■ WHAT IS EXPECTED: The listing below should be written out exactly; please include all of it.

■ AVAILABLE DATA:
——————

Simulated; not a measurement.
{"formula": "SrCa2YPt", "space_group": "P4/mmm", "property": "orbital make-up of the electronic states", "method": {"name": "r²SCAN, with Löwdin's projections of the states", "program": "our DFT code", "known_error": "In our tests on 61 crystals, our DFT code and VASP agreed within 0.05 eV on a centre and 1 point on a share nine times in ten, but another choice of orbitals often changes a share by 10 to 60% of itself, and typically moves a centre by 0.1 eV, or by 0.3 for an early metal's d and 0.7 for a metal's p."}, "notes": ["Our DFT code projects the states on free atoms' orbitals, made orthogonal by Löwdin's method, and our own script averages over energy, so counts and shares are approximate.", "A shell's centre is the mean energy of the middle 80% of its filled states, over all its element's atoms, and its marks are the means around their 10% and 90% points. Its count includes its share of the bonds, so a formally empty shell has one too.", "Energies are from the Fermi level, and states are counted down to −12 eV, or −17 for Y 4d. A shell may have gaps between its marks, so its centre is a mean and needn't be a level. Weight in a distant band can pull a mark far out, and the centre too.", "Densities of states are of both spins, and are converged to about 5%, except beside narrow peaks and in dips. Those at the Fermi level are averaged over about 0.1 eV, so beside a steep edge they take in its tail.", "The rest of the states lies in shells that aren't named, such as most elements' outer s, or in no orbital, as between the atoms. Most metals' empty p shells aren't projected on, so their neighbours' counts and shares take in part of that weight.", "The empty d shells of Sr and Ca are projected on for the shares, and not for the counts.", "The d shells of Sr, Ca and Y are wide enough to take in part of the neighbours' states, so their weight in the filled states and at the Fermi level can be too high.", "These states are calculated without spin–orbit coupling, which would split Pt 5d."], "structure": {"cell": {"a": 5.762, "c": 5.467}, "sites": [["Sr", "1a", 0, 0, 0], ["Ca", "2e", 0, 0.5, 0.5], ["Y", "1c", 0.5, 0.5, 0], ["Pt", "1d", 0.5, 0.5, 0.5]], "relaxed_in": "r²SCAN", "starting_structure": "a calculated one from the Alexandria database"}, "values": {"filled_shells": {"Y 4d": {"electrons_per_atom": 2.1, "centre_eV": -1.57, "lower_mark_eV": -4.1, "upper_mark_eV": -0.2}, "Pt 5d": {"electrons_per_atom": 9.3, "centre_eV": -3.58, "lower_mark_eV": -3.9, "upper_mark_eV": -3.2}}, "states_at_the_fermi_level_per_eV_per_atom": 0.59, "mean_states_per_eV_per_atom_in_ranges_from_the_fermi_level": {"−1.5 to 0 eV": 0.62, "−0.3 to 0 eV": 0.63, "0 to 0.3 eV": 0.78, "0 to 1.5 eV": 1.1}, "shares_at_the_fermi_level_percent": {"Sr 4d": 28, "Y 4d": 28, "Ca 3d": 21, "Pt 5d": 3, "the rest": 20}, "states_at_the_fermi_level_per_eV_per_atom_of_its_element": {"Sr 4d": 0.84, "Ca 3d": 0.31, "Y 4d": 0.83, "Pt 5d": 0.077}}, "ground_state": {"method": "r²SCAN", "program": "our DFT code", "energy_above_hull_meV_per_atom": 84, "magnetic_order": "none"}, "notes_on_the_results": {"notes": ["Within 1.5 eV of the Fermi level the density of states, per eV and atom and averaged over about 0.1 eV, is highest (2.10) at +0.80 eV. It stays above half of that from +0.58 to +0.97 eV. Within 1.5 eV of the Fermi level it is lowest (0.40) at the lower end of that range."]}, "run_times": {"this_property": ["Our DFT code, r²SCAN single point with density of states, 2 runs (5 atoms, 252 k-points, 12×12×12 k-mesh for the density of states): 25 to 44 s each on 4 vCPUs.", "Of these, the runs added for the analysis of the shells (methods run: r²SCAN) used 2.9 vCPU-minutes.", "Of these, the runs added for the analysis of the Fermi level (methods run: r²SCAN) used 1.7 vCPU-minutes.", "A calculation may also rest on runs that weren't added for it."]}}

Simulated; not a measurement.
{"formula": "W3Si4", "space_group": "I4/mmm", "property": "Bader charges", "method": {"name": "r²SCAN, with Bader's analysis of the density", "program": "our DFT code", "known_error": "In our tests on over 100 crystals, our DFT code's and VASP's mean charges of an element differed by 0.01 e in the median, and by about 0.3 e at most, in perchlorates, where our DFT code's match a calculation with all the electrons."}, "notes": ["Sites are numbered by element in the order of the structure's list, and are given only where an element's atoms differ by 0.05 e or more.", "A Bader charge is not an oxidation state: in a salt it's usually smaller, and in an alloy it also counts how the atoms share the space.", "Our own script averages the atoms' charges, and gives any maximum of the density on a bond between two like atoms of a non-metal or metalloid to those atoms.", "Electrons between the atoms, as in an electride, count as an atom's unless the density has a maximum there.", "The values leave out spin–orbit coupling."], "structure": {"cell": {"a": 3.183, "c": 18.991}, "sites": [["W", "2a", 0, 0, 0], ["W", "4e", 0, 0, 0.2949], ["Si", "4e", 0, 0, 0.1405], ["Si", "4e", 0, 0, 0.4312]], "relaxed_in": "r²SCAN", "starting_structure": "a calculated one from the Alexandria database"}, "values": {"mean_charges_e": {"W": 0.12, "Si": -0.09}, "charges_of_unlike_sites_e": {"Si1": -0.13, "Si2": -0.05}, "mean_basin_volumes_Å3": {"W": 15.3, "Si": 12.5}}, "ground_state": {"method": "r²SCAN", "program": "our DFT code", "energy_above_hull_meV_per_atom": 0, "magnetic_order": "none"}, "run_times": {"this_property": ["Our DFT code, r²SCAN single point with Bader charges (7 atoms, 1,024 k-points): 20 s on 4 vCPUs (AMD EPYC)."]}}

——————

■ COMPLETED TASK:
Simulated; not a measurement.
{"formula": "SrCa2YPt", "space_group": "P4/mmm", "property": "orbital make-up of the electronic states", "method": {"name": "r²SCAN, with Löwdin's projections of the states", "program": "our DFT code", "known_error": "In our tests on 61 crystals, our DFT code and VASP agreed within 0.05 eV on a centre and 1 point on a share nine times in ten, but another choice of orbitals often changes a share by 10 to 60% of itself, and typically moves a centre by 0.1 eV, or by 0.3 for an early metal's d and 0.7 for a metal's p."}, "notes": ["Our DFT code projects the states on free atoms' orbitals, made orthogonal by Löwdin's method, and our own script averages over energy, so counts and shares are approximate.", "A shell's centre is the mean energy of the middle 80% of its filled states, over all its element's atoms, and its marks are the means around their 10% and 90% points. Its count includes its share of the bonds, so a formally empty shell has one too.", "Energies are from the Fermi level, and states are counted down to −12 eV, or −17 for Y 4d. A shell may have gaps between its marks, so its centre is a mean and needn't be a level. Weight in a distant band can pull a mark far out, and the centre too.", "Densities of states are of both spins, and are converged to about 5%, except beside narrow peaks and in dips. Those at the Fermi level are averaged over about 0.1 eV, so beside a steep edge they take in its tail.", "The rest of the states lies in shells that aren't named, such as most elements' outer s, or in no orbital, as between the atoms. Most metals' empty p shells aren't projected on, so their neighbours' counts and shares take in part of that weight.", "The empty d shells of Sr and Ca are projected on for the shares, and not for the counts.", "The d shells of Sr, Ca and Y are wide enough to take in part of the neighbours' states, so their weight in the filled states and at the Fermi level can be too high.", "These states are calculated without spin–orbit coupling, which would split Pt 5d."], "structure": {"cell": {"a": 5.762, "c": 5.467}, "sites": [["Sr", "1a", 0, 0, 0], ["Ca", "2e", 0, 0.5, 0.5], ["Y", "1c", 0.5, 0.5, 0], ["Pt", "1d", 0.5, 0.5, 0.5]], "relaxed_in": "r²SCAN", "starting_structure": "a calculated one from the Alexandria database"}, "values": {"filled_shells": {"Y 4d": {"electrons_per_atom": 2.1, "centre_eV": -1.57, "lower_mark_eV": -4.1, "upper_mark_eV": -0.2}, "Pt 5d": {"electrons_per_atom": 9.3, "centre_eV": -3.58, "lower_mark_eV": -3.9, "upper_mark_eV": -3.2}}, "states_at_the_fermi_level_per_eV_per_atom": 0.59, "mean_states_per_eV_per_atom_in_ranges_from_the_fermi_level": {"−1.5 to 0 eV": 0.62, "−0.3 to 0 eV": 0.63, "0 to 0.3 eV": 0.78, "0 to 1.5 eV": 1.1}, "shares_at_the_fermi_level_percent": {"Sr 4d": 28, "Y 4d": 28, "Ca 3d": 21, "Pt 5d": 3, "the rest": 20}, "states_at_the_fermi_level_per_eV_per_atom_of_its_element": {"Sr 4d": 0.84, "Ca 3d": 0.31, "Y 4d": 0.83, "Pt 5d": 0.077}}, "ground_state": {"method": "r²SCAN", "program": "our DFT code", "energy_above_hull_meV_per_atom": 84, "magnetic_order": "none"}, "notes_on_the_results": {"notes": ["Within 1.5 eV of the Fermi level the density of states, per eV and atom and averaged over about 0.1 eV, is highest (2.10) at +0.80 eV. It stays above half of that from +0.58 to +0.97 eV. Within 1.5 eV of the Fermi level it is lowest (0.40) at the lower end of that range."]}, "run_times": {"this_property": ["Our DFT code, r²SCAN single point with density of states, 2 runs (5 atoms, 252 k-points, 12×12×12 k-mesh for the density of states): 25 to 44 s each on 4 vCPUs.", "Of these, the runs added for the analysis of the shells (methods run: r²SCAN) used 2.9 vCPU-minutes.", "Of these, the runs added for the analysis of the Fermi level (methods run: r²SCAN) used 1.7 vCPU-minutes.", "A calculation may also rest on runs that weren't added for it."]}}

Simulated; not a measurement.
{"formula": "W3Si4", "space_group": "I4/mmm", "property": "Bader charges", "method": {"name": "r²SCAN, with Bader's analysis of the density", "program": "our DFT code", "known_error": "In our tests on over 100 crystals, our DFT code's and VASP's mean charges of an element differed by 0.01 e in the median, and by about 0.3 e at most, in perchlorates, where our DFT code's match a calculation with all the electrons."}, "notes": ["Sites are numbered by element in the order of the structure's list, and are given only where an element's atoms differ by 0.05 e or more.", "A Bader charge is not an oxidation state: in a salt it's usually smaller, and in an alloy it also counts how the atoms share the space.", "Our own script averages the atoms' charges, and gives any maximum of the density on a bond between two like atoms of a non-metal or metalloid to those atoms.", "Electrons between the atoms, as in an electride, count as an atom's unless the density has a maximum there.", "The values leave out spin–orbit coupling."], "structure": {"cell": {"a": 3.183, "c": 18.991}, "sites": [["W", "2a", 0, 0, 0], ["W", "4e", 0, 0, 0.2949], ["Si", "4e", 0, 0, 0.1405], ["Si", "4e", 0, 0, 0.4312]], "relaxed_in": "r²SCAN", "starting_structure": "a calculated one from the Alexandria database"}, "values": {"mean_charges_e": {"W": 0.12, "Si": -0.09}, "charges_of_unlike_sites_e": {"Si1": -0.13, "Si2": -0.05}, "mean_basin_volumes_Å3": {"W": 15.3, "Si": 12.5}}, "ground_state": {"method": "r²SCAN", "program": "our DFT code", "energy_above_hull_meV_per_atom": 0, "magnetic_order": "none"}, "run_times": {"this_property": ["Our DFT code, r²SCAN single point with Bader charges (7 atoms, 1,024 k-points): 20 s on 4 vCPUs (AMD EPYC)."]}}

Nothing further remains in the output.